From a letter (6 III 1909) of Innokenty Annensky (classicist, poet, and much-loved teacher) to Max Voloshin:

But do many understand what the word is among us? […] You know, recently, even among us, oh! how many there are who fuss over the word and are even prepared to speak about its cult. But they do not understand that the most frightening and powerful word — the most enigmatic — is perhaps just the everyday word.

(Russian below the cut, from here.) On December 13, 1909, Annensky died from a heart attack at the Tsarskoe Selo railway station on his way home from work; Natalia Murray writes (The Unsung Hero of the Russian Avant-Garde: The Life and Times of Nikolay Punin, p. 14): “It was almost certainly triggered by discovering the non-inclusion of his poems in the first issue of one of the most fashionable journals of the time, Apollon.” You can care too much about the word.

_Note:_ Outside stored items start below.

Formula & Space group & Theory & Enthalpy of formation [eV per atom] \\
\hline
P$_{20}$H$_{12}$Cs$_{2}$Br$_{2}$ & P2$_{1}$/c, #14 & ML-r2SCAN+rVV10 & -0.26 \\
Cu3ZnCo4C12 & Im-3 & ML-r2SCAN+U & 0.26 \\
Al$_{6}$Be & R3, #146 & ML-r2SCAN & 0.10 \\
Y$_{5}$Er$_{2}$AsSe$_{6}$ & P4$_{2}$/ncm, #138 & ML-r2SCAN & -2.01 \\
Cs$_{2}$HgSe$_{2}$ & I4/mmm, #139 & ML-r2SCAN+rVV10 & -1.02 \\
CaYCuIn & F$\bar{4}$3m, #216 & ML-r2SCAN & -0.34 \\
Ca$_{2}$Ga$_{2}$GePd & Cm, #8 & ML-r2SCAN & -0.71 \\
Cs2Na2Ag3Mo3As6 & Immm & ML-r2SCAN+rVV10 & -0.32 \\
Be$_{5}$Si$_{2}$ & P1, #1 & ML-r2SCAN & 0.19 \\
YZr$_{16}$Bi$_{7}$O$_{32}$ & Fd$\bar{3}$m, #227 & ML-r2SCAN & -2.96 \\
Pd(NF$_{6}$)Br & P1, #1 & ML-r2SCAN+rVV10 & -1.08 \\
Na$_{2}$CdO$_{3}$ & Cmcm, #63 & ML-r2SCAN+U & -1.18 \\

А разве многие понимают, что такое слово – у нас? […] Но знаете, за последнее время и у нас – ух! – как много этих, которые нянчатся со словом и, пожалуй, готовы говорить об его культе. Но они не понимают, что самое страшное и властное слово, т. е. самое загадочное, – может быть именно слово – будничное.


  1. That is so sad! I had no idea Annensky died that way. It’s basically death by rejection. 🙁

  2. Yes, and I hope editors will bear his fate in mind when composing rejection letters. Writers are people too!